_Problem to work on_
Please answer these from the passage on Wells' excessive force claim, which comes before the rows:
(a) Which amendment's reasonableness standard is used to analyze the claim?
(b) In the words quoted from Littrell v. Franklin, what must the amount of force used have been?
(c) Which three circumstances does the quotation from Henderson v. Munn list as relevant?

_Passage to read_
········

Wells' excessive force claim is properly analyzed using the Fourth Amendment's reasonableness standard. See Wilson v. Spain, 209 F.3d 713, 715-16 (8th Cir. 2000). "The test is whether `the amount of force used was objectively reasonable under the particular circumstances.'" Littrell v. Franklin, 388 F.3d 578, 583 (8th Cir. 2004) (quoting Greiner v. City of Champlin, 27 F.3d 1346, 1354 (8th Cir. 1994)). "`Circumstances such as the severity of the crime, whether the suspect posed a threat to the safety of the officers or others, and whether the suspect was resisting arrest are all relevant to the reasonableness of the officer's conduct.'" Henderson v. Munn, 439 F.3d 497, 502 (8th Cir. 2006) (quoting Foster v. Metro. Airports Comm'n, 914 F.2d 1076, 1081 (8th Cir. 1990) (citing Graham v. Connor, 490 U.S. 386, 396, 109 S.Ct. 1865 (1989)).

········

_Data shown_

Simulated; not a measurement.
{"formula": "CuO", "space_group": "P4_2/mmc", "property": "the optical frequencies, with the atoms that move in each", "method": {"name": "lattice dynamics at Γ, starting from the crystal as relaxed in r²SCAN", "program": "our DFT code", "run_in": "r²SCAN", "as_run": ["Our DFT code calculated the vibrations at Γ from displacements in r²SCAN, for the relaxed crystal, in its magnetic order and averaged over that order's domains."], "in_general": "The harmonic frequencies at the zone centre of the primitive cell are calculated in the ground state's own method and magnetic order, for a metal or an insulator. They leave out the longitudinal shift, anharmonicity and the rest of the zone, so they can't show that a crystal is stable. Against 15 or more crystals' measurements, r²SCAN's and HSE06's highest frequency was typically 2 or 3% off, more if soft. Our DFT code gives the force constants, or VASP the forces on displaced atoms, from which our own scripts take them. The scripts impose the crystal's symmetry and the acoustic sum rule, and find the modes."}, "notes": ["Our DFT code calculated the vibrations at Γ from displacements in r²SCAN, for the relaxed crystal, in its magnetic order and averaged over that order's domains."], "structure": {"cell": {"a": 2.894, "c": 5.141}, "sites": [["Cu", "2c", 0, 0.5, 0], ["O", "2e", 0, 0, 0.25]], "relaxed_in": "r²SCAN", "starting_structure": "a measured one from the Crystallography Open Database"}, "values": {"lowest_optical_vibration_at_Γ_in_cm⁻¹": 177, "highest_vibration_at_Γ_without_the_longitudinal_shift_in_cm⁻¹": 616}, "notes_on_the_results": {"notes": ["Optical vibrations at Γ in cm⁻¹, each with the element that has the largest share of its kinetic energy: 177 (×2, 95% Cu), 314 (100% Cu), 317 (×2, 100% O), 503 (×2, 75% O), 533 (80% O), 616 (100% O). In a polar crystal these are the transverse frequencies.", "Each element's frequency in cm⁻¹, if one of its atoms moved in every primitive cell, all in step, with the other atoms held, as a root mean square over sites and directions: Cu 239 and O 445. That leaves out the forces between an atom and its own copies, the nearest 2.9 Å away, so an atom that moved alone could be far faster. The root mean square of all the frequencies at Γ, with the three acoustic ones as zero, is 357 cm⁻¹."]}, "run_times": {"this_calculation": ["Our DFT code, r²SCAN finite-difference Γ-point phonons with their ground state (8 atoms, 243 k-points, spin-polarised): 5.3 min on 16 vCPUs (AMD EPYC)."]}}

········

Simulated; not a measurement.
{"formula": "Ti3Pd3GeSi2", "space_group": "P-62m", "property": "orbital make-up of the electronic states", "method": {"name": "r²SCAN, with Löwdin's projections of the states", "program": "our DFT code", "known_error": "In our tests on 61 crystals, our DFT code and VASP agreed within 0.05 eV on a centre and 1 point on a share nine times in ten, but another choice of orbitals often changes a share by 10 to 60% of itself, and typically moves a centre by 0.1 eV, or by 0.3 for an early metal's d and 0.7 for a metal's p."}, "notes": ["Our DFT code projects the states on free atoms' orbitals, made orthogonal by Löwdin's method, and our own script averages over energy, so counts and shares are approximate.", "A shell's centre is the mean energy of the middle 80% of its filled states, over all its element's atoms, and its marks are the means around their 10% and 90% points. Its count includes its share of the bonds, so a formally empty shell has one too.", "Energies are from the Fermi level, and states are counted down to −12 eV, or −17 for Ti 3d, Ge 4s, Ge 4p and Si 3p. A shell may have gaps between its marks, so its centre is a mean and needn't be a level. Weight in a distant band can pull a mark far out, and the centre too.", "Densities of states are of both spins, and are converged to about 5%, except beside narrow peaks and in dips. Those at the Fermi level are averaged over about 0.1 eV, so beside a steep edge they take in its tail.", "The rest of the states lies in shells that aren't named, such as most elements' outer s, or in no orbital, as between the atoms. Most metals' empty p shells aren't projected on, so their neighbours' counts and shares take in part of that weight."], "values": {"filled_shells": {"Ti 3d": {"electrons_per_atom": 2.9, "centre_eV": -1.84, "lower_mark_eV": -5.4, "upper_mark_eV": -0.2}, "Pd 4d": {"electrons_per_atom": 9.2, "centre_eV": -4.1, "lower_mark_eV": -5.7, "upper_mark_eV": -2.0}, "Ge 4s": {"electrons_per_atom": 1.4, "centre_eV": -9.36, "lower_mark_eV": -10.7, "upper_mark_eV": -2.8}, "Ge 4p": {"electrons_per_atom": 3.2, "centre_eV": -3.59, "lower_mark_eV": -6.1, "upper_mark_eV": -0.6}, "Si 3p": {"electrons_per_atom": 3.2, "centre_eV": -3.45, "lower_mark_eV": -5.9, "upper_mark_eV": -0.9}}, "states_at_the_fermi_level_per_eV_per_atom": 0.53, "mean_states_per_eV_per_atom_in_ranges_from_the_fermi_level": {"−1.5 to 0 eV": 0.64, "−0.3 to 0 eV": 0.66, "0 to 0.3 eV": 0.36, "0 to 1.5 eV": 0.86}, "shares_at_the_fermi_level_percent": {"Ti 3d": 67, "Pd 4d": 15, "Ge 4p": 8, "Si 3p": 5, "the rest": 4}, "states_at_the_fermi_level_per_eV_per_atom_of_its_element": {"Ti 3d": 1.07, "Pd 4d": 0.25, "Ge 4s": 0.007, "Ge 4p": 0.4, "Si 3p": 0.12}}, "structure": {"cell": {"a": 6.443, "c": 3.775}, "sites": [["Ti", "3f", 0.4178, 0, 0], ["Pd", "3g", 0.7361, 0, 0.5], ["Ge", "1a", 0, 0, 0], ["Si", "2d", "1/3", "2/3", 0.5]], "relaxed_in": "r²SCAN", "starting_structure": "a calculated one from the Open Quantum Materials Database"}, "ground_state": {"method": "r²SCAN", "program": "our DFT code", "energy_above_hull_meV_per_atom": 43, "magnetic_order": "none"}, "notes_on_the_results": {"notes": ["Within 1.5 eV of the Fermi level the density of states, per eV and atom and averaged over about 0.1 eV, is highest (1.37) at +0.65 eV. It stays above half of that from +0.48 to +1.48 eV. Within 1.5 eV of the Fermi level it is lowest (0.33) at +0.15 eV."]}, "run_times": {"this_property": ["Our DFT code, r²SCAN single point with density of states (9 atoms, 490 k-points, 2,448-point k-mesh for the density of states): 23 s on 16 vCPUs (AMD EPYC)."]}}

········

_Answer to this problem_
(a) The Fourth Amendment's.
(b) "objectively reasonable under the particular circumstances"
(c) The severity of the crime, whether the suspect posed a threat to the safety of the officers or others, and whether the suspect was resisting arrest.